I am using an LSTM for a sequential classification task. I am attempting to backpropagate through time (non-truncated) and update the parameters for each file in my training set. However, I am a bit confused on how to implement BPTT.
Here is a snippet of my code.
for file in file_list:
# Clear existing gradients
optimizer.zero_grad()
# Load features and labels for current file
x_batch, y_batch = read_feat_file(file, conf_dict)
# Normalize features
x_batch = scaler.transform(x_batch)
# Encode labels as integers
y_batch = le.transform(y_batch).astype('long')
# Move to GPU
x_batch = (torch.from_numpy(x_batch)).to(device)
y_batch = (torch.from_numpy(y_batch)).to(device)
# Get outputs
train_outputs = model(x_batch)
# Calculate loss
loss = F.nll_loss(train_outputs, y_batch, reduction='sum')
losses.append(loss.to('cpu').detach().numpy())
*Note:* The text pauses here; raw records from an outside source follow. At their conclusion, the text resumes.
Calculated properties

(010) B₃SbAs₂ surface (Imm2), d_slab = 5.2 Å
functional: r2SCAN meta-GGA
E_vac − EF: 5.20 eV

(110) 3C-SiC surface, H-terminated 9.3 Å slab
functional: DFT (PBE)
IP: 5.09 eV

theta-TaN (P-6m2), (11-20) surface, 10.2 Å film
functional: PW91
remark: doubtful: it includes the strain energy of another functional's geometry
γ_surf: 3.30 J/m²

(001) MnFe₂CoNi₂ surface (P2/m), d_slab = 18.3 Å
functional: DFT (PBE)
net spin moment: 1.99 μB per atom

TiTa₂AlC₂ (P3m1)
functional: DFT (PBEsol)
DOS within ~0.4 eV of EF: 0.332 states/eV per atom

(010) Hf₄NbC₃N₂ surface (Imm2), d_slab = 9.0 Å
functional: PET-OMAD-S (machine-learned potential)
γ_surf: 1.69 J/m²

In₃GaAs₄ (P4̄3m), Sn replacing Ga (SnGa), 1-in-4 replacement
functional: DFT (PBE)
remark: doubtful
substitutional energy: 0.81 eV

Ti₄CN₃ (P4/mmm)
functional: PET-OMat-S (machine-learned potential)
formation energy per atom: -1.58 eV/atom

(110) AuIn₄ surface (Ccce), d_slab = 11.4 Å
functional: SevenNet-0 (machine-learned potential)
γ_surf: 0.35 J/m²

RuCo3Ni2 (Pmmm)
functional: r2SCAN meta-GGA
DOS within ~0.2 eV of EF: 1.055 states/eV per atom
spin polarisation of the electronic states near the Fermi level: -45.67 %
maximum site-projected spin moment: 1.958 Bohr magnetons

RbKSr6 (P-6m2)
functional: PET-OMat-S (machine-learned potential)
formation energy per atom: 0.11 eV/atom

rh-In₂O₃, Si replacing In (SiIn), 1-in-12 replacement
functional: AM05
remark: doubtful: it includes the strain energy of another functional's geometry
substitutional energy: -1.39 eV

(101̄0) Mg₂Pb surface (P3̄m1), d_slab = 5.9 Å
functional: r2SCAN meta-GGA
mean NN distance: 2.958 angstrom
film thickness t from the outermost nuclear positions: 3.428 angstrom
smallest interatomic separation: 2.953 angstrom

TaWTe₄ (P6̄m2), ε_biaxial = -3%, strain plane (0001)
functional: rev-vdW-DF2
cell parameter a: 3.496 angstrom
c: 14.21 angstrom

rock-salt TiN (Fm-3m), C substituting for N, 1 in 16
functional: PW91
remark: doubtful: it includes the strain energy of another functional's geometry
substitutional energy: 1.55 eV

HfZrTi2O8 (P2)
functional: MACE-MPA-0 (machine-learned potential)
energy relative to the composition-weighted average of HfTiO₄ and ZrTiO₄ in their P2/c forms: 0.039 meV/atom

Co₂Ni₂Cu, (001) film, approximately 12 Å thick, indexed in the ordered unit cell, with Pt on the outermost Co sites
functional: DFT (PBEsol)
DOS within ~0.2 eV of EF: 1.339 states/eV per atom
spin polarisation of the electronic states near the Fermi level: -52.00 %
maximum site-projected spin moment: 1.693 Bohr magnetons

WMoSe4 (Cc), sheet, 2 layers
functional: HSE06@PBE
theoretical energy gap: 1.71 eV
measured: Mo0.5W0.5Se2 (monolayer, P63/mmc): optical gap = 1.65 eV (monolayer, 12 K, photoluminescence)

(112̄0) GaAlNAs surface (P3m1), d_slab = 9.0 Å
functional: DFT (PBE)
IP: 4.77 eV

(0001) α-Ga₂O₃ surface (R3̄c), d_slab = 9.0 Å
functional: DFT-LDA
theoretical energy gap: 2.84 eV
measured: bulk Ga2O3 (α, corundum, R-3c): band gap = 5.1 eV

Si₃C (Pmn2₁)
functional: DFT (PBEsol)
mean atomic volume: 14.7 Å^3/atom

HfZrSe2Te2 (C2/m), sheet, 1 layer
functional: DFT-LDA
E_vac − EF: 5.15 eV

Au2CuSn3 (P-3m1), As substituting for Sn (site 1 of 3), 1 in 18
functional: r2SCAN meta-GGA
DOS within ~0.4 eV of EF: 0.328 states/eV per atom

WMo3N4 (Cm)
functional: r2SCAN meta-GGA
cell parameter a: 10.03 angstrom
unit cell dimension b: 5.715 angstrom
c: 5.636 angstrom

YIn₂GaN₄ (Cm)
functional: r²SCAN+D3(BJ)
mean atomic volume: 15.0 Å^3/atom

In3PSb2 (Cm), neutral In vacancy (next to 2 P and 2 Sb), 30-atom cell
functional: r2SCAN meta-GGA
theoretical largest gap near EF: 0.348 eV
theoretical HOMO-LUMO energy gap ΔEHL: 0.000 eV

GaS (R3̄m), sheet, layer count 1
functional: vdW-DF-C09
CBM depth below vacuum: 3.50 eV

(100) t-ZrO₂ surface, d_slab = 7.2 Å
functional: DFT (PBE)
remark: doubtful: the cells may differ in a second way, such as a distortion that only some of them made, so their differences needn't come from the stated change
CBM depth below vacuum: 2.56 eV
measured: ZrO2 (phase not stated): electron affinity = 2.5 eV

(112̄0) PbSnSSe surface (R3m), d_slab = 4.3 Å
functional: DFT (PBE)
IP: 4.71 eV

SnSi₅C₃Ge₃ (P1)
functional: r2SCAN meta-GGA
cell parameter a: 3.552 angstrom
unit cell dimension b: 6.196 angstrom
c: 9.536 angstrom

HfSnO₄ (Cmmm)
functional: DFT (PBEsol)
mean atomic volume: 12.4 Å^3/atom

α-ThSi2-type SrSi₂
functional: rev-vdW-DF2
theoretical energy gap: 0.00 eV
measured: SrSi2 (P4132): band gap = 0.04 eV (infrared optical conductivity)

Computed values

Q: What does MN12-SX give for GaPS₂Se₂ (P1, #1)?
A: The computed band gap E<sub>g</sub> is 2.99 eV.

Q: What does DFT (PBEsol) give for rhombohedral TiV<sub>5</sub>C<sub>3</sub> (R3, rhombohedral)?
A: The computed band gap E<sub>g</sub> is 0.00 eV.

Q: What does optPBE-vdW give for Ti3TaGe2 (P-3m1)?
A: The computed band gap E<sub>g</sub> is 0.00 eV.

Task: estimate the HSE06 hybrid DFT result for trigonal zinc nitride (Zn<sub>3</sub>N<sub>2</sub>) (P-3m1, trigonal) (remark: doubtful).
Answer: computed band gap E<sub>g</sub> 0.55 eV
As measured, Zn3N2 (anti-bixbyite, Ia-3) has an optical gap of 1.49 eV (direct; sputtered polycrystalline film with about 5 at.% oxygen, Tauc plot).

Q: What does HSE06 hybrid DFT give for monoclinic Li<sub>2</sub>CuGaF<sub>6</sub> (C2/m, monoclinic)?
A: The computed band gap E<sub>g</sub> is 4.27 eV.

Task: estimate the HISS result for tetragonal Cu<sub>3</sub>ZnAl<sub>2</sub> (P4/mmm, tetragonal).
Answer: computed band gap E<sub>g</sub> 0.00 eV

Q: What does r2SCAN meta-GGA give for monoclinic Si<sub>2</sub>GeC (Cm, monoclinic)?
A: The computed band gap E<sub>g</sub> is 1.10 eV.

Task: estimate the DFT-LDA result for α-SrSiO3 (C2/c) (-1.6% biaxial strain in the (100) plane).
Answer: computed band gap E<sub>g</sub> 4.60 eV

Q: What does HSE06 hybrid DFT give for orthorhombic KNa<sub>2</sub>AuSe<sub>2</sub> (Pnnm, orthorhombic)?
A: The computed band gap E<sub>g</sub> is 3.19 eV.

Task: estimate the mTASK result for monoclinic ferrous pyrophosphate (Fe<sub>2</sub>P<sub>2</sub>O<sub>7</sub>) (C2/m, monoclinic) (remark: doubtful: the run may have ended in a false, metastable or unconverged electronic or spin state).
Answer: computed band gap E<sub>g</sub> 0.45 eV

Task: estimate the r²SCAN+rVV10 result for tetragonal Al<sub>7</sub>NP<sub>6</sub> (I-4m2, tetragonal) (keeping the Ga<sub>7</sub>NP<sub>6</sub> lattice).
Answer: computed band gap E<sub>g</sub> 1.75 eV

Q: What does DFT-LDA give for rhombohedral CsRbSrS<sub>2</sub>O<sub>8</sub> (R3m, rhombohedral)?
A: The computed band gap E<sub>g</sub> is 5.49 eV.

Task: estimate the QSGW result for NaCl-type calcium telluride (under an applied pressure of 1.5 GPa).
Answer: computed band gap E<sub>g</sub> 3.15 eV
In the lab, CaTe (Fm-3m) at ambient pressure shows an optical gap of 4.1 eV.

Q: What does HSE06 hybrid DFT give for monoclinic Ba<sub>3</sub>SrMg<sub>2</sub>S<sub>6</sub> (Cm, monoclinic)?
A: The computed band gap E<sub>g</sub> is 3.15 eV.

Q: What does r2SCAN meta-GGA give for trigonal Sn<sub>7</sub>Ge<sub>9</sub> (P3m1, trigonal)?
A: The computed band gap E<sub>g</sub> is 0.00 eV.

Q: What does r2SCAN meta-GGA give for trigonal BaTiNb<sub>2</sub>O<sub>8</sub> (P-3m1, trigonal) (+3% uniaxial deformation along [11-20])?
A: The computed band gap E<sub>g</sub> is 3.35 eV.

Task: estimate the HISS result for ScAu2Sb (I4/mmm).
Answer: computed band gap E<sub>g</sub> 0.00 eV

Q: What does LDA+SOC give for orthorhombic VTi<sub>3</sub>C<sub>4</sub> (Cmmm, orthorhombic)?
A: The computed band gap E<sub>g</sub> is 0.00 eV.

Q: What does DFT (PBEsol) give for monoclinic Cs<sub>2</sub>Cd<sub>2</sub>SnTe<sub>4</sub> (C2/m, monoclinic) (-3% uniaxial deformation along [100])?
A: The computed band gap E<sub>g</sub> is 1.01 eV.

Task: estimate the HSE06 hybrid DFT result for monoclinic HgMnSSe (Cm, monoclinic) (remark: not the ground state).
Answer: computed band gap E<sub>g</sub> 0.90 eV

Task: estimate the HSE06 hybrid DFT result for trigonal MgZn<sub>5</sub>O<sub>6</sub> (P-3m1, trigonal) (under an applied pressure of 3 GPa).
Answer: computed band gap E<sub>g</sub> 3.20 eV

Q: What does HSE12s give for orthorhombic Sn<sub>3</sub>Si<sub>6</sub>C (Imm2, orthorhombic) (ε<sub>biax</sub> = +3% in the (001) plane, all other strains zero)?
A: The computed band gap E<sub>g</sub> is 0.00 eV.

Task: estimate the r2SCAN meta-GGA result for tetragonal Ba<sub>2</sub>Cu<sub>2</sub>CoO<sub>2</sub>S<sub>2</sub> (I4/mmm, tetragonal).
Answer: computed band gap E<sub>g</sub> 0.00 eV

Task: estimate the HSE06 hybrid DFT result for orthorhombic TaW<sub>3</sub>Mo<sub>4</sub> (Pmmm, orthorhombic) (ε<sub>biax</sub> = +1.5% in the (100) plane, all other strains zero).
Answer: computed band gap E<sub>g</sub> 0.00 eV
Simulation summary

According to rVV10, monoclinic IO₂F [Cc, monoclinic] (+3% biaxial strain parallel to (010), zero out-of-plane strain) has an average nearest-neighbor distance of 1.877 Å, a minimum first-shell distance around O of 1.790 Å and a first-shell O bond distance (max.) of 1.879 Å.

According to PET-MAD-S 1.6 (machine-learned potential), CaZnSn [P63mc] has an atomic volume of 24 Å³ per atom. In the lab, CaZnSn (P63mc) shows a volume of 23.86 Å³/atom (diffraction).

At the vdW-DF2 level, Sr2CuIrIn4 [Amm2] shows an atomic volume of 27 Å³ per atom.

At the DFT-HSE06 level, rhombohedral Rb₂AuI [R3m, rhombohedral] shows a calculated direct band gap of 3.523 eV.

According to DFT-HSE06, high-pressure clinoenstatite (MgSiO₃) (pressure: 4 GPa) has a wavenumber of the lowest-lying optical phonon at the Brillouin zone centre (negative if imaginary) of 170.8 cm⁻¹.

According to BEEF-vdW, hexagonal MoNi₂ [P6/mmm, hexagonal] has an atomic volume of 12 Å³ per atom.

At the rVV10 level, trigonal ordered W₀.₅Mo₀.₅Se₁.₅Te₀.₅ [P3m1, trigonal] shows a formation enthalpy of -0.4 eV per atom.

At the DFT-PBEsol level, Al4NP2As [Pmm2] (remark: without LO-TO splitting) shows a maximum zone-center phonon frequency (no LO-TO splitting) of 514 cm⁻¹.

According to HSE06+D3(BJ), 4H-SnS₂ (uniaxial strain ε = -3.6% along [112̄0]) has a calculated bandgap of 1.9 eV. Experiment gives unstrained SnS2 (4-layer polytype, P63mc) a band gap of 2.22 eV (optical absorption).

At the DFT (LDA) level, Ta3Te [Pm-3n] shows a wavenumber of the lowest-lying optical phonon at the Brillouin zone centre (negative if imaginary) of 91.83 cm⁻¹.

According to DFT-HSE06, orthorhombic ordered In₀.₈Al₀.₂As₀.₄Sb₀.₆ [Imm2, orthorhombic] (remark: doubtful: it includes the strain energy of another functional's geometry) has a formation enthalpy of -0.3 eV per atom.

At the DFT-HSE06 level, orthorhombic Mn₄Zn₃GaSi₄ [Amm2, orthorhombic] (same cell size and shape as Mn₄Zn₃GaGe₄) shows a calculated bandgap of 0.0 eV.

At the SevenNet-l3i5 (machine-learned potential) level, monoclinic SnPb₂O₆ [C2/m, monoclinic] shows a formation enthalpy of -1.1 eV per atom.

At the DFT-PBEsol level, CsNaO2Cl [Cm] shows a formation enthalpy of -1.2 eV per atom.

According to DFT-PBEsol, trigonal CsScMnCl₆ [P312, trigonal] has a C44 of 6.34 GPa, a highest spin moment of any atom of 4.432 μB, a polycrystalline Poisson's ratio ν (Hill average) of 0.326, a longitudinal wave velocity of the polycrystalline aggregate of 3.176 km s⁻¹, a transverse wave speed cT in a polycrystalline solid of 1.613 km s⁻¹ and an elastic Debye temperature θD of 171.0 K.

According to HSE03, orthorhombic MnAu₅ [Cmmm, orthorhombic] has a near-Fermi-level density of states (DOS, window half-width ≈ 0.2 eV) of 0.286 states/eV per atom, a spin polarization P close to the Fermi level of -14.41 % and a highest spin moment of any atom of 4.608 μB.

At the DFT-PBEsol level, 15R-SiC [R3m] (+1.6% uniaxial strain along [11-20]) (remark: without LO-TO splitting) shows a maximum zone-center phonon frequency (no LO-TO splitting) of 917 cm⁻¹. In experiments on unstrained SiC (15R, R3m), the highest zone-centre phonon is 965 cm⁻¹ (Raman).

According to DFT-PBEsol, Sc4PSe3 [Pm-3m] (+2% biaxial strain in the (111) plane) (remark: doubtful) has a near-Fermi-level density of states (DOS, window half-width ≈ 0.2 eV) of 0.477 states/eV per atom.

At the vdW-DF3-opt2 level, Sr2Ca2SiGeO8 [C2] shows a CBM effective mass of 0.42 mₑ.

According to MACE-MPA-0 (machine-learned potential), tetragonal Nb₄GaSi [I422, tetragonal] (same cell size and shape as Zr₄GaSi) (remark: without LO-TO splitting) has a maximum zone-center phonon frequency (no LO-TO splitting) of 188 cm⁻¹.

At the DFT (LDA) level, trigonal Na₂PdC₂ [P3̄m1, trigonal] (uniaxial strain ε = -2.4% along [0001]) shows a calculated bandgap of 0.5 eV. Experiment gives unstrained Na2PdC2 (P-3m1) a smallest direct gap of 2.09 eV (powder, diffuse reflectance).

According to DFT-HSE06, Ca4PbO5 [I4/m] has a wavenumber of the lowest-lying optical phonon at the Brillouin zone centre (negative if imaginary) of -123.2 cm⁻¹.

According to DFT-HSE06, monoclinic Al₂GaB₂P₅ [Cm, monoclinic] (uniaxial strain ε = +3% along [010]) (remark: without LO-TO splitting) has a maximum zone-center phonon frequency (no LO-TO splitting) of 711 cm⁻¹.

At the DFT-PBEsol level, rhombohedral MgSc₂GeO₆ [R3, rhombohedral] shows a formation enthalpy of -2.9 eV per atom.

At the DFT-r2SCAN level, ScAl5N6 [P31m] shows an atomic volume of 11 Å³ per atom.

According to DFT-r2SCAN, cubic Ca₄Te₃O [Pm3̄m, cubic] has a direction-averaged hole mass mh (harmonic mean) of 0.689 mₑ.

According to DFT-r2SCAN, tetragonal K₂Ca₂BiAs [P4mm, tetragonal] (remark: doubtful) has a direction-averaged hole mass mh (harmonic mean) of 1.861 mₑ.

According to DFT-r2SCAN, tetragonal ordered InP₀.₅As₀.₂₅Sb₀.₂₅ [I4̄, tetragonal] (remark: without LO-TO splitting) has a maximum zone-center phonon frequency (no LO-TO splitting) of 312 cm⁻¹.

According to DFT (LDA), monoclinic Al₈CoPtNi₂ [C2/m, monoclinic] has a formation enthalpy of -0.5 eV per atom.

At the DFT-PBEsol level, orthorhombic Cs₂HgClBr₃ [Immm, orthorhombic] (-0.5% (100) biaxial strain) shows an E_strained − E_unstrained of 0.198 meV per atom and a mean in-plane normal stress in the tension-positive convention of -0.172 GPa.

At the DFT-r2SCAN level, tetragonal CaMgSb [I4/mmm, tetragonal] shows a calculated bandgap of 0.0 eV.

At the HISS+SOC level, orthorhombic ordered KLi₂P₀.₅Sb₀.₅ [Pmm2, orthorhombic] shows a calculated direct band gap of 1.556 eV, a direction-averaged hole mass mh (harmonic mean) of 0.420 mₑ, a G_Hill of 12.85 GPa, a modulus of elasticity (Hill average) of 31.95 GPa, a polycrystalline Poisson's ratio ν (Hill average) of 0.243 and a longitudinal wave velocity of the polycrystalline aggregate of 4.162 km s⁻¹.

# Backpropagate and update weights
loss.backward()
optimizer.step()
However, based on others posts such as this one, it looks like the correct way to perform non-truncated BPTT is to pass the output at the t-1 time step as the input to the model at time t and then call .backward() at the end of the sequence.
My question: As written, is my code actually performing backpropagation through time?